We'll start with the language of syntactically balanced parentheses. If you're writing a program to determine whether a string is balanced, you'd keep a counter of open parentheses, and require that the count never goes negative and that it ends at zero. However, we can actually encode the count as a number in \( [0, 1] \) with continuous functions to increment and decrement.
For example, we can encode a count of \( n \) with \( \frac{1}{n+1} \). We don't need to worry about negative counts, as we can have a "deadness" parameter in our state that will always result in the string being rejected if the count ever would go negative.
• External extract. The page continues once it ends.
When the bimolecular oxidative-addition reaction between RhCl(PF3)2(g) and CH3OH(g) producing RhH(CH3O)Cl(PF3)2(g) is calculated with PW6B95-D3(BJ)//ωB97X-D3(BJ) (remark: the same calculation in ωB97M-V missed its lab check on transition metals' reaction enthalpies; a species has a lower, rearranged form), the Δ_rH(298 K) is 26.4 kJ/mol. We ran r2SCAN+rVV10//rev-vdW-DF2 on the reaction CH3C(CH)CHC(CH2)CH2* → CH3C(C)CHC(CH2)CH2* + H* on Ru(10-15) (remark: the same calculation in rev-vdW-DF2 missed its lab check) and found that its E_a from the adsorbed reactant is 0.16 eV. We ran ωB97M-V//ωB97X-D3(BJ) on gaseous BCl2(NMe3) (name: dichloro(trimethylamine)boron) and found that its E(cation//cation) − E(cation//neutral) is -1.20 eV. We ran r2SCAN+rVV10//rev-vdW-DF2 on HF adsorbed on Mo(321) precovered with 10.8 F per nm² (1.11 nm² cell) (remark: the same calculation in rev-vdW-DF2 missed its lab check on clean surfaces) and found that its adsorption energy, with more negative values meaning stronger binding is -0.34 eV. We ran DFT-r2SCAN on trisilicon tetranitride [#176] (β-Si3N4 type, [10-10] tension, other stress components relaxed) and found that its tensile Cauchy stress σ at a strain of 22.5% is 60.6 GPa. We ran DFT-r2SCAN on an O atom (bonded to 1 Ga and 2 Zn; 3.89 Å from the defect) at interstitial H (charge -1; as a hydroxyl; nearest metals Zn at 2.5 Å, Zn at 2.5 Å, Zn at 2.6 Å, Zn at 2.6 Å and Zn at 3.1 Å) in a-Ga-Zn-O (cation ratio Ga:Zn = 1:5) (remark: such values missed their lab check; a learned potential made the glass; metals trap two of the electrons, and in HSE06 such forms are almost never as stable as charge +1; includes a lasting rearrangement of the glass) and found that its C_Q (e²qQ/h) of ¹⁷O is 5.04 MHz and its quadrupolar asymmetry is 0.34. We ran ωB97M-V//ωB97X-D3(BJ) on the gas-phase dissociation AsMe2Ph → AsMe2 + Ph (remark: not checked against measurements) and found that its bond dissociation energy D_0 is 3.22 eV. When rock-salt MgO with 4 Be for Mg in 16 formula units (one quasi-random cell, (001) film clamped to the lattice of NbN, space group P1, pseudocubic axes a ≤ b, single domain at 0 K and fixed strain) is calculated with DFT-PBEsol (remark: the same calculation in r2SCAN+rVV10 missed its lab check; the rock-salt cell is far from its ideal form; r2SCAN+rVV10 misses the rise in permittivity seen in real (Be,Mg)O films), the mean zero-frequency dielectric permittivity ε(0) is 13.5, the static out-of-plane permittivity is 10.2, the zero-frequency relative permittivity along a is 12.8, the static permittivity in the b direction is 17.6 and the static permittivity parallel to the c axis is 10.2. When the (201) surface of Al1 Cu1 [#12] (outer planes as cut: AlCu/Al/Al/Al2Cu at depths of 0.0/0.1/0.8/1.6 Å, axes: 12.1 × 4.1 × 6.9 Å) is calculated with RPBE//rev-vdW-DF2 (remark: not checked against measurements), the WF is 4.43 eV. When aqueous-phase Si–Si bond scission by water (aided by HF) in the Si(SiH3)F2-SiH3 cluster model of Si (3 extra explicit H2O, [etchant] = 1 M, associative pathway) is calculated with LC-ωPBE-D3(BJ)/SMD//B3LYP-D4 (remark: this method missed its lab check; the change with temperature is unreliable), the decadic logarithm of the Eyring–Polanyi rate per bond in s⁻¹ at 80 °C with etchant at 1 mol dm⁻³ is -5.0. When a free-standing (011) film of 8 cation layers cut from monoclinic (P21/c) Hf0.5Zr0.5O2 (Hf and Zr in alternate planes, with 1 H2O taken up on each face per 38 Å² cell) is calculated with r2SCAN+rVV10 (remark: not checked against measurements; sensitive to the arrangement of H; the k-mesh can miss a band edge), the average bulk-based EA of the two surfaces is 1.90 eV. When hydrolytic Si–N scission mediated by aqueous NH3 in a Si(NH2)3-NHSiH3 cluster representing silicon nitride (3 extra explicit H2O, [etchant] = 1 M, associative pathway) is calculated with ωB97M-V/SMD//B3LYP-D4 (remark: this method missed its lab check; ωB97M-V's Si-N barriers are far below those from measured etch rates), the largest free energy barrier at 25 °C measured from the reactants or any preceding minimum is 69.9 kJ/mol, the decadic logarithm of the Eyring–Polanyi rate per bond in s⁻¹ at 25 °C with etchant at 1 mol dm⁻³ is 0.5 and the log k_2 (Eyring, per bond, k_2 in M⁻¹ s⁻¹, 25 °C, infinite dilution) is 0.5. We ran RPBE-D3//r2SCAN+rVV10 on N2H4 adsorbed on amorphous InGaZnO4 with 6.9 OH per nm² (coverage 0.86 per nm², intact) (remark: not checked against measurements; one small patch, and a learned potential made the glass; the surface is metastable, as it has a lower form) and found that its E_ad (negative values indicate attraction to the surface) is -1.20 eV. We ran ωB97M-V//ωB97X-D3(BJ) on the gas-phase dissociative electron attachment e⁻ + Sc(OMe)2 → Sc(OMe)⁻ + OCH3 (remark: not checked against measurements) and found that its reaction threshold energy from thermochemistry at 0 K is 4.05 eV. When the antiphase boundary on (112) in AlP [F-43m] (after sliding sideways from the ideal structure, mean of two inequivalent boundaries) is calculated with LDA on r2SCAN geometries (remark: not checked against measurements; the two boundaries charge each other, so it depends on their spacing), the planar fault energy is 1324 mJ/m². We ran ωB97M(2)//PBE0-D3(BJ) on the gas-phase reaction SnCl4(OMe2) → SnCl4 + Me2O (remark: not checked against measurements) and found that its bond dissociation enthalpy at 298 K is 36.9 kJ/mol. We ran r2SCAN+rVV10 on the band of the wag of SiH2 bonded to C and Si (mixed with the rock of CH3 bonded to Si; Si-C stretch of CH3 bonded to Si; one mode per cell) at the reacting site after the step SiH3CH3(g) → SiH2CH3* + H* (at an adatom and the nearest rest atom (bare Si and bare Si)) on clean Si(111)-2×2 with adatoms (1.5 nm² cell) (remark: not checked against measurements; this method's intensities are noisy on Si and Ge, and weak ones by twofold or more; the product may have lower forms) and found that its surface-normal component of the infrared intensity per cell is 3.5 km/mol. When V_O defect in amorphous In-Zn oxide, In/Zn = 1/1 (structure 2, 162 atoms per cell) is calculated with DFT-HSE06 (remark: a learned potential made the glass; not checked against measurements; the RPA puts such levels lower in energy), the (+2/0) charge transition level below the conduction band minimum, between the most stable site of each charge state is -0.24 eV. When the aqueous reaction SiF3-NHSi(OH)3 + OH⁻ (Si–N scission, SiN_x cluster model) (3 extra explicit H2O, [etchant] = 1 M, associative pathway) is calculated with LC-ωPBE-D3(BJ)/SMD//B3LYP-D4 (remark: this method missed its lab check; the change with temperature is unreliable; ωB97M-V's Si-N barriers are far below those from measured etch rates), the decadic logarithm of the Eyring–Polanyi rate per bond in s⁻¹ at 80 °C with etchant at 1 mol dm⁻³ is 3.4. We ran r2SCAN+rVV10 on the band of the symmetric C-H stretch of CH3 bonded to Si (3 modes per cell) at the reacting site after the step O-H* + SiMe3(NMe2) → O-SiMe3* + HNMe2 on (0001)-oriented SiC (4H polytype) with one OH bonded to each uppermost silicon atom (A_cell = 1.0 nm²) (remark: an idealized termination; the product may have lower forms) and found that its harmonic vibrational frequency of the band's lowest mode is 3011 cm-1 and its position of the band's highest-lying mode in the harmonic approximation is 3020 cm-1. When bulk ZnO (P63mc) in which hydrogen occupies 6.25% of the oxygen positions (impurity density 2.6×10²¹ cm⁻³) (without spin-orbit coupling, r2SCAN cell size and shape kept as before doping, periodically spaced neutral dopants, local point group 3m) is calculated with LAK on r2SCAN geometries (remark: not checked against measurements; another form is close in energy, and other methods may prefer it), the change in energy with doping of the lowest level arising from valence band edge splitting is -0.562 eV, the spectral weight carried by the lowest component of the split valence band maximum is 8 %, the dopant-induced energy shift of the second-lowest-lying state split from the valence-band edge is -0.047 eV and the spectral weight carried by the second-lowest component of the split valence band maximum is 76 %. When a N-site vacancy (VN) in cubic boron nitride (charge 0, spin 1/2, about D2d symmetry, nucleus: N with 4 B at 1.56 to 1.60 Å, 1.6 Å from the atom with the most spin, mean of 4 alike) is calculated with r2SCAN on HSE06 geometries, the ¹⁴N nuclear quadrupole coupling constant is 0.52 MHz and the net unpaired spin inside the atomic Voronoi polyhedron is -0.002 electrons. When N out-diffusion at the W(110) surface (from the preferred subsurface site in the top 2.15 Å to the preferred adsorption site, at 1.8 N atoms per nm²) is calculated with RPBE + harmonic transition-state theory on rescaled rev-vdW-DF2 geometries and vibrations, the log₁₀ rate constant (s⁻¹) at 200 °C is 11.8, the log₁₀ rate constant (s⁻¹) at 300 °C is 12.0 and the log₁₀ rate constant (s⁻¹) at 400 °C is 12.1. When SiH3OCH(CH3)2 adsorbed on C54-TiSi2(111) with Si termination is calculated with detailed balance with unit sticking on rev-vdW-DF2 (remark: this method missed its lab check on binding energies), the log10(k_d/s⁻¹) for desorption at 200 °C is 10.5, the log10(k_d/s⁻¹) for desorption at 300 °C is 11.7 and the log10(k_d/s⁻¹) for desorption at 400 °C is 12.5. When substitutional Nb on the Al site (NbAl) in alpha-aluminum(III) oxide [#167] (charge state +2, free-carrier scattering neglected, defect concentration 1 × 10²⁰ cm⁻³, directionally averaged) is calculated with HSE06 (partly with r2SCAN force constants) + T-matrix and Boltzmann transport (remark: the same calculation in r2SCAN missed its lab check on dopants that give free carriers; the defect's scattering is probably a little low; may not be converged in the phonon mesh), the lattice thermal conductivity at 300 K with defect scattering from force-constant changes only is 31.0 W/m-K. We ran DFT-r2SCAN on an O atom (bonded to 3 Ga; 2.61 Å from the defect) at an O vacancy holding one H (charge -1; as H on metal; the missing O was bonded to 2 Ga and 1 Zn; nearest metals Ga at 1.2 Å, Ga at 1.8 Å, Zn at 2.5 Å, Ga at 3.3 Å and Ga at 3.3 Å) in amorphous Ga-Zn oxide (Ga:Zn = 5:1) (remark: not checked against measurements; a learned potential made the glass; metals trap two of the electrons, and in HSE06 such forms are almost never as stable as charge +1; without the cell's charged background, about 0.2 eV higher per unit of positive charge; with the core hole its sign may differ) and found that its initial-state chemical shift of the O 1s binding energy from its mean in the defect-free film is 0.50 eV and its initial-state O 1s core-level shift (CLS) from the same atom's binding energy in the pristine structure is 0.07 eV. We ran PBEsol on r2SCAN+rVV10 geometries on a free-standing (011) film of 8 cation layers cut from polar orthorhombic (Pca21) HfO2 (polar axis c, with 3 H2O taken up on each face per 37 Å² cell) (remark: not checked against measurements; sensitive to the arrangement of H) and found that its vacuum level of the positively polarized surface relative to the negatively polarized surface is -2.26 eV. We ran DFT-r2SCAN on N-substituted O site in an a-Al2O3 layer stack contacted by TaN(001) electrodes (2.1 Å from the outermost atomic plane of the electrode at interface 1, coordinated by 2 Al and 1 Ta, 8.0×10¹³ cm⁻²) (remark: one site in one model; not checked against measurements) and found that its E^f at E_F of the metal electrode, vs. N2 and O2 molecules is 2.69 eV. When the reaction H* + H* → H2(g) (recombinative desorption) at neighbouring atoms of two dimers in one row (Ge-H and Ge-H) on H-covered Si0.5Ge0.5(001)-2×1, strained to the lattice of Si (−2.0%) (2.36 nm² cell) is calculated with r2SCAN+rVV10 (remark: this method missed its lab check on barriers; no saddle was found; one random arrangement of the alloy), the activation energy is 1.75 eV. When the aqueous cleavage of the B-O bond of [B(OH)3-OH]⁻ by H2O2 (keeping its O-O bond) (3 further explicit waters, etchant at 1 mol/L, dissociative path) is calculated with ωB97M-V/SMD//B3LYP-D4 (remark: this method missed its lab check), the gas-phase ΔE_el part of the activation Gibbs energy at 25 °C is -147.7 kJ/mol, the continuum solvation contribution to ΔG‡ at 25 °C is 139.9 kJ/mol, the zero-point correction to the Gibbs free energy barrier at 25 °C is 5.6 kJ/mol, the thermal enthalpy correction to ΔG‡ (excluding ZPE) at 25 °C is -2.0 kJ/mol and the entropic contribution (−TΔS‡) to the Gibbs free energy of activation at 25 °C is 52.7 kJ/mol. When an O atom (bonded to 2 In and 2 Zn at 1.99 to 2.18 Å) in a-In–Ga–Zn–O with cation ratio In:Ga:Zn = 1:1:4 (quenched sample no. 4, free of defects) is calculated with r2SCAN with semicore states (remark: such values missed their lab check; a learned potential made the glass; the sign means little, as η is near 1), the C_Q (e²qQ/h) of ¹⁷O is -2.03 MHz. When the aqueous equilibrium [Zn(H2O)6]²⁺ + C2H4O7P2⁴⁻ ⇌ [Zn(C2H4O7P2)(H2O)3]²⁻ + 3 H2O (ligand, in any protonation state: 1-hydroxyethane-1,1-diphosphonate) is calculated with ωB97M-V/C-PCM//B3LYP-D4 with no outer waters (remark: the same calculation in ωB97M-V/SMD missed its lab check), the log10 of the complex formation constant at 25 °C is 43.4.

Since there is a gap between 1 (how we represent a count of 0) and \( \frac{1}{2} \) (how we represent a count of 1, we can continuously transition between how we handle 0 and how we handle 1, regardless of how different they are.
Here is Haskell code that implements the idea:
increment x = if x == 0 then 0 else 1/(1/x + 1)
decrement x = if x >= 1/2 then 1 else 1/(1/x - 1)
balancedParensTransition (x, d) c =
case c of
'(' -> (increment x, d)
')' -> (decrement x, min 1 (d + deadContribution x))
_ -> (x, 1)
where
deadContribution x = if x >= 3/4 then 4*x - 3 else 0
balancedParensAccept (x, d) = x > 3/4 && d < 1/2
balancedParens :: String -> Bool
balancedParens = balancedParensAccept . foldl' balancedParensTransition (1, 0)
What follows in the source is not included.